Proof: Matrix Rank 1 | 3x3 Matrix A = BC

[ptolema]

Homework Statement

Show that if A is any 3x3 matrix having rank 1, then there exist a 3x1 matrix B and a 1x3 matrix c such that A=BC

Homework Equations

rank (BC)=rank (A)=1
rank (BC) $$\leq$$ rank (B) and rank (BC) $$\leq$$ rank (C)

The Attempt at a Solution

I prove that if B is a 3x1 matrix and C is a 1x3 matrix, then the 3x3 matrix BC has rank at most 1 (rank BC $$\leq$$ 1) in a different part of the problem. I'm not sure if that would be useful in this proof, though; this one is more like proving the converse.

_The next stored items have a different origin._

We ran r²SCAN on Pt4Bi3Sb5 (space group P1) and found that its average volume per atom is 24.0 Å3/atom.

When KSc22C17 (space group P-1) is calculated with r²SCAN, the average volume per atom is 15.7 Å3/atom.

We ran r²SCAN on KNbSi3O9 (space group P-6c2, No. 188) and found that its average volume per atom is 14.0 Å3/atom.

When Zr5CN4 (space group P63/mmc) is calculated with r²SCAN, the average volume per atom is 12.3 Å3/atom.

When TmCuO2 (space group P63/mmc, No. 194) is calculated with r²SCAN, the average volume per atom is 14.5 Å3/atom.

When Th2NiPtSn2 (space group P-4m2) is calculated with r²SCAN+rVV10, the average volume per atom is 24.6 Å3/atom.

We ran r²SCAN+rVV10 on PbAlVO5 (space group P31, No. 144) and found that its average volume per atom is 14.7 Å3/atom.

We ran r²SCAN+rVV10 on chalcopyrite lithium selenogallate and found that its average volume per atom is 23.0 Å3/atom. Experiment gives LiGaSe2 (Pna21) a volume of 22.98 Å³/atom (diffraction).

This is how far I got with this proof in particular:

define A=BC,where B is 3×n matrix and C is n×3 matrix

rank BC=1 ≤ rank B ≤ n,1 ≤ rank B ≤ 3
1 ≤ rank C ≤ n,1 ≤ rank C ≤ 3

from here, I need to show that n=1, but I don't know how to get to that point. A little help here?

 

[Dick]

If A has rank 1, then every column of A is a multiple of the same vector. Call the vector v and the first column av, the second column bv and the third column cv. Can you figure out an explicit way to factor that matrix?

 

[ptolema]

the vector v van be factored out, so that after some elementary row ops, bv and cv are rows of zeros. I think I might get what you're getting at, but how can I use that in terms of B and C?

 

[Dick]

Don't do row ops. If you are writing vectors in column form, then put B=v. What's C?

 

[ptolema]

the first entry of C is a, the second is b, and the third is c. When you put it like that, it seems so obvious. Thanks, I think I got it from here!